5. The First 90 Days: Critical Success Strategies for New Leaders at All Levels by by Michael Watkins. Whether challenged with taking on a startup, turning a business around, or inheriting a high-performing unit, a new leader’s success or failure is determined within the first 90 days on the job. This hands-on guide offers proven strategies for moving successfully into a new role at any point in one’s career.
6. Wellbeing: The Five Essential Elements by Tom Rath. The author of StrengthsFinder 2.0: A New and Upgraded Edition of the Online Test from Gallup’s Now, Discover Your Strengths, gives ideas for boosting your wellbeing in each of these five areas: career wellbeing, social wellbeing, financial wellbeing, physical wellbeing, and community wellbeing.
7. The Leadership Challenge, 4th Edition by James M. Kouzes. In the 1980s and again in the ’90s, James M. Kouzes and Barry Z. Posner published The Leadership Challenge to address issues they uncovered in research on ordinary people achieving “individual leadership standards of excellence.” The keys they identified–model the way, inspire a shared vision, challenge the process, enable others to act, encourage the heart–have now been reexamined in the context of the post-millennium world and updated.
8. The Goal: A Process of Ongoing Improvement by Eliyahu M. Goldratt and Jeff Cox. Alex Rogo manages a failing manufacturing plant. When his district manager tells him that profits must increase or the plant will be closed, Alex turns to Jonah, a former professor. With the help of the enigmatic Jonah and the plant staff, Alex turns the plant around while at the same time abandoning many management principles he previously thought were ironclad.
9. Leading Change by John P. Kotter. The methods managers have used in the attempt to transform their companies into stronger competitors — total quality management, reengineering, right sizing, restructuring, cultural change, and turnarounds — routinely fall short, says Kotter, because they fail to alter behavior. This book identifies an eight-step process that every company must go through to acheive its goal, and shows where and how people — good people — often derail.

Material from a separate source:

Simulation summary

When WRu8 (I4/mmm) is calculated with PET-OMat-S (machine-learned potential), the G_VRH is 150.1 GPa, the polycrystalline Young's modulus (Hill) is 383.7 GPa, the c11 is 529.4 GPa, the c12 is 108.5 GPa, the c13 is 227.2 GPa and the c33 is 405.6 GPa. When NbS2 (R-3m) (-2% uniaxial strain along [11-20]) is calculated with HISS, the N(E) within ~0.2 eV of E_F is 0.465 states/eV per atom and the mean Fermi speed is 5.691 10⁵ m/s. We ran LDA on Hg₃PI₃ (Pm) (same cell size and shape as Hg₃AsI₃) and found that its harmonic mean of the directional hole effective masses is 0.216 m_e. We ran LDA on C₂H₆Zn (P2₁/c) and found that its electron effective mass m* is 0.65 m_e. When Al₄PAsBiSb (Pm) is calculated with r²SCAN, the E_form is -0.33 eV atom⁻¹. We ran r²SCAN on Zn₃Hg₂S₄Te (Imm2) ((001) plane strained biaxially by -1.6%) (remark: doubtful: the gap is so narrow that the bands may be crossed or inverted) and found that its calculated band gap is 0.06 eV. When AlNi (C2/m) is calculated with r²SCAN, the length of lattice vector a is 11.52 angstrom, the unit cell dimension b is 3.950 angstrom, the unit-cell edge length c is 6.587 angstrom, the theoretical density is 5.639 g/cm3, the average distance from each atom to its closest neighbor is 2.396 angstrom and the angle between the a and c axes of the conventional cell is 122.7 °. When AlNi (Pm-3m) is measured, the density is 5.86 g/cm³. When Fe₂Co₇Pd₃ (Cm) is calculated with BEEF-vdW, the N(E) within ~0.4 eV of E_F is 0.980 states/eV per atom, the spin polarization near the Fermi level is -67.40 % and the largest local magnetic moment (spin contribution) is 2.757 Bohr magnetons. When Y₃C (R3̄m) (under an applied pressure of 0.5 GPa) is calculated with GGA-PBEsol, the atomic volume is 24.3 A^3/atom. We ran r²SCAN on BaSrNi₂Zn₂Ge₄ (C222) (under an applied pressure of 8 GPa) and found that its length of lattice vector a is 5.883 angstrom, its unit cell dimension b is 10.25 angstrom, its unit-cell edge length c is 5.893 angstrom, its theoretical density is 7.136 g/cm3, its average distance from each atom to its closest neighbor is 2.585 angstrom and its d_min(Sr–first shell) is 3.209 angstrom. We ran HSE on tungsten digermanide (WGe₂) (P6₂22) and found that its bulk modulus K is 199 GPa. When V₅Co₆Si (Cmmm) is calculated with GGA-PBEsol, the total magnetic moment per atom is 0.85 μB/atom. When Sr₂Cu₃O₅ (Cmmm) (ε_[100] = +1.6%, uniaxial) is calculated with vdW-DF2, the N(E) within ~0.2 eV of E_F is 0.320 states/eV per atom. We ran GGA-PBEsol on CeZrSbO₆ (P312) and found that its N(E) within ~0.2 eV of E_F is 0.644 states/eV per atom, its spin polarization near the Fermi level is 78.33 % and its largest local magnetic moment (spin contribution) is 0.806 Bohr magnetons. When AgCo₄Ni₃ (P3m1) ((0001) plane strained biaxially by -1.5%) is calculated with HSE (remark: doubtful: the run may have ended in a false, metastable or unconverged electronic or spin state), the N(E) within ~0.2 eV of E_F is 0.251 states/eV per atom, the spin polarization near the Fermi level is -17.44 % and the largest local magnetic moment (spin contribution) is 2.147 Bohr magnetons. We ran AM05 on Ag3VO4 (P-43m) and found that its atomic volume is 15.1 A^3/atom. In the lab, Ag3VO4 (C2/c) shows a volume of 14.55 Å³/atom (153 K, diffraction). When silver bismuth selenide (AgBiSe₂) (R3m) is calculated with PET-MAD-S 1.6 (machine-learned potential), the atomic volume is 31.2 A^3/atom. In experiments on AgBiSe2 (R-3m), the volume is 24.77 Å³/atom (diffraction). We ran r²SCAN on Ru₄NiSi₅ (C2/m) (remark: without LO-TO splitting) and found that its ω_max(Γ) is 353 1/cm. When Sn₄HfS₄Se₆ (P3m1) is calculated with r2SCAN+D3(BJ), the electron effective mass m* is 0.45 m_e. We ran GGA-PBEsol on MgScInSiO₆ (R3) (same cell size and shape as MgAlInSiO₆) and found that its electron effective mass m* is 0.45 m_e. When InGaAl5P7 (R3m) (+2% biaxial strain in the (0001) plane) is calculated with GGA-PBEsol, the harmonic mean of the directional hole effective masses is 0.385 m_e, the E_strain is 9.082 meV per atom and the half-trace of the in-plane stress tensor (compression negative) is 3.363 GPa. We ran rMS-RPBEl on L21 ZrCo₂Ga ((001) plane strained biaxially by -2%) and found that its atomic volume is 13.5 A^3/atom. When LiBa2PtO6 (P4/mmm) (P4/mmm order with 33% unlike pairs) is calculated with r²SCAN, the theoretical density is 7.121 g/cm3 and the average distance from each atom to its closest neighbor is 2.124 angstrom. When Sc₄PdCu₂Ga (R3̄m) ((112̄0) plane strained biaxially by -1%) is calculated with r²SCAN, the N(E) within ~0.2 eV of E_F is 0.666 states/eV per atom, the E_strain is 2.086 meV per atom and the half-trace of the in-plane stress tensor (compression negative) is -1.846 GPa.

10. Execution: The Discipline of Getting Things Done by Larry Bossidy, Ram Charan, and Charles Burck . The authors describe the building blocks–leaders with the right behaviors, a culture that rewards execution, and a reliable system for having the right people in the right jobs–that need to be in place to manage the three core business processes of people, strategy, and operations. Both Bossidy, CEO of Honeywell International, Inc., and Charan, advisor to corporate executives and author of such books as What the CEO Wants You to Know : How Your Company Really Works and Boards That Deliver: Advancing Corporate Governance From Compliance to Competitive Advantage, present experience-tested insight into how the smooth linking of these three processes can differentiate one company from the rest.